Look at the big picture (not just this year). You can't switch back and forth from C to S more than once every 5 years (generally). I would assume that your accountant, knowing your situation has it figured out that it will be best for you.

Ask him or her to explain the savings (why is one better than the other) and how much you will save at various levels of income.

This will take him a little time and cost you a little money, but will force you to make an informed decision, rather than "an S corporation is better".

Make sure he knows what you expect the business will do in coming years and what your plans are.

Stonehenge
01-23-2002, 04:07 PM
Explaining the tax implications to the best of my ability,

A C-Corp acts like a person in itself - it earns money, and has to pay taxes on it. It then pays you, and you must also pay taxes on that $$. So you're being double-taxed.

An S-Corp funnels all financials through you, so taxation only occurs once. If the biz makes money, it is considered that you made that money, and will have to pay taxes on it.

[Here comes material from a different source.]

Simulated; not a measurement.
{"formula": "Na3NiIn2O6", "space_group": "C2/m", "property": "refractive index and optical absorption", "method": {"name": "r²SCAN+U by independent particles, moved to HSE06's gap, without excitons, local fields, phonons or spin–orbit coupling", "program": "dft", "known_error": "We have no test on magnets, and in our tests on 54 other crystals with direct gaps over 1.2 eV, it missed the refractive index measured below the gap by 3% on average."}, "notes": ["Spin–orbit coupling, which is left out, may change the gap and this spectrum.", "The onsets share the error of HSE06's gap. In our tests on 44 magnetic insulators of 3d metals, HSE06 missed the measured gap, mostly an edge of absorption, by 0.7 eV on average, and was usually too wide.", "The remaining notes are on the crystal's structure and ground state.", "In our tests on oxides, the gap in r²SCAN with a U missed measured ones by 0.5 eV on average, and was about as often too wide as too narrow.", "r²SCAN+U can choose the wrong magnetic order, or give one to a crystal that really has none."], "caution": "Some of these results are doubtful; see the notes after them.", "values": {"refractive_index_at_long_wavelengths": 2.02, "electronic_permittivity": 4.1, "refractive_index_at_589_nm": 2.2, "refractive_index_at_589_nm_by_polarisation": {"nearly perpendicular to the ab plane": 1.99, "at 6° from b": 2.16, "at 11° from a": 2.43}, "birefringence_at_long_wavelengths": 0.275, "birefringence_at_589_nm": 0.435, "abbe_number": null, "onset_of_direct_absorption_at_1_per_μm_eV": 2.2, "onset_above_band_gap_eV": 0.09, "onset_of_direct_absorption_at_10_per_μm_eV": 2.87, "direct_absorption_at_589_nm_per_μm": 0, "efficiency_of_an_ideal_solar_cell_0.5_μm_thick_by_direct_absorption_percent": 9.7}, "structure": {"cell": {"a": 5.406, "b": 9.53, "c": 5.658, "beta": 108.07}, "sites": [["Na", "2a", 0, 0, 0], ["Na", "4g", 0, 0.337, 0], ["Ni", "2d", 0, 0.5, 0.5], ["In", "4h", 0, 0.1694, 0.5], ["O", "4i", 0.2663, 0, 0.6954], ["O", "8j", 0.2322, 0.341, 0.7146]], "relaxed_in": "r²SCAN+U (U = 2.4 eV on Ni)", "starting_structure": "a calculated one from the Alexandria database"}, "ground_state": {"method": "r²SCAN+U", "program": "dft", "energy_above_hull_meV_per_atom": 41, "magnetic_order": "antiferromagnetic", "kind_of_order_is_decided_in_this_method": false}, "notes_on_the_results": {"notes": ["Every transition is moved up by 1.38 eV, which makes the least direct gap 2.20 eV, as in HSE06. The band gap in HSE06 is 2.11 eV, and without phonons nothing is absorbed between the two.", "The transition across r²SCAN+U's least direct gap is forbidden or nearly so: its Kane energy 2|p|²/m is under 0.01 eV. No transition at that point up to 3.0 eV higher has a mean Kane energy of 1 eV.", "Some polarisation reaches 1 per μm at 2.20 eV, but from 2.39 to 2.78 eV none does, and only at 2.83 eV do they all. The first polarisation lies at 35° from a and the last at 10° from c, 85° apart. In between, the strongest absorption falls back to 0.00 per μm, at 2.53 eV.", "Up to 9 eV, the mean ε₂, smoothed by 0.1 eV, has 5 peaks, of which the lowest in energy and the most prominent are 0.39 at 2.3 eV, 3.4 at 3.4 eV, 2.4 at 5.0 eV and 2.9 at 5.8 eV.", "The mean index rises by 0.1251 from 656 to 486 nm, for an Abbe number of 9.6, which doesn't count, since the crystal absorbs at or near those wavelengths.", "Sunlight (AM1.5G) offers 12.3 mA/cm² above the band gap of 2.11 eV, of which a film 500 nm thick on a mirror, with no reflection at its front, absorbs 5.9 by direct transitions. With only the radiative loss of a perfect absorber with that gap, a film's efficiency would be 9.7%. That is as uncertain as the absorption near the edge.", "The shift exceeds the gap that it corrects, so the strength of the absorption near the edge is uncertain. Where that absorption is strong, the index is uncertain too, even at long wavelengths. In a magnet one shift for all transitions is crude, and those within an ion's own shell, which colour many such crystals, are missing.", "A weaker band lies below the main absorption, and the onset at 1 per μm may be either's.", "The remaining notes are on the crystal's structure and ground state.", "The magnetic order is undecided, since the lowest states are too close to rank with confidence.", "The gap depends on the order: in r²SCAN+U and on the same k-points, another state, with a net moment of 1.0 μB per formula unit, has a gap that is 0.16 eV narrower."]}, "run_times": {"this_property": ["HSE06 single point with band energies (24 atoms, 32 k-points, bands at 6 k-points, spin-polarised): 2.6 min on 16 vCPUs (Intel Xeon).", "r²SCAN+U single point with independent-particle optics (24 atoms, 144 k-points, 72-point k-mesh for the optics, 181 bands, k·p interpolation between the k-points, spin-polarised): 99 s on 16 vCPUs (Intel Xeon).", "r²SCAN+U single point with independent-particle optics (24 atoms, 144 k-points, 1 k-point for the optics, 40 empty bands, spin-polarised): 2.0 min on 16 vCPUs (Intel Xeon).", "Together these used 1.7 vCPU-hours."]}}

It's more complicated than that, but that's my best crack at it. We're an S-corp.

Kent Lawns
01-23-2002, 08:30 PM
That's about right.

The S corp profits will be transferred directly on your personal return. The corporation pays no taxes. You can't take an INCOME loss from a C corp either.

A C corp pays taxes on profits, but generally keeps the profits IN the company as retained earnings. IF you pay our those profits as divdends, you have to pay taxes on those dividends and are essentially double-taxed.

Anyway, I would heed your CPAs advise, the sub chapter S election is generally a simpler and less costly way to go for smaller, independently owned companies.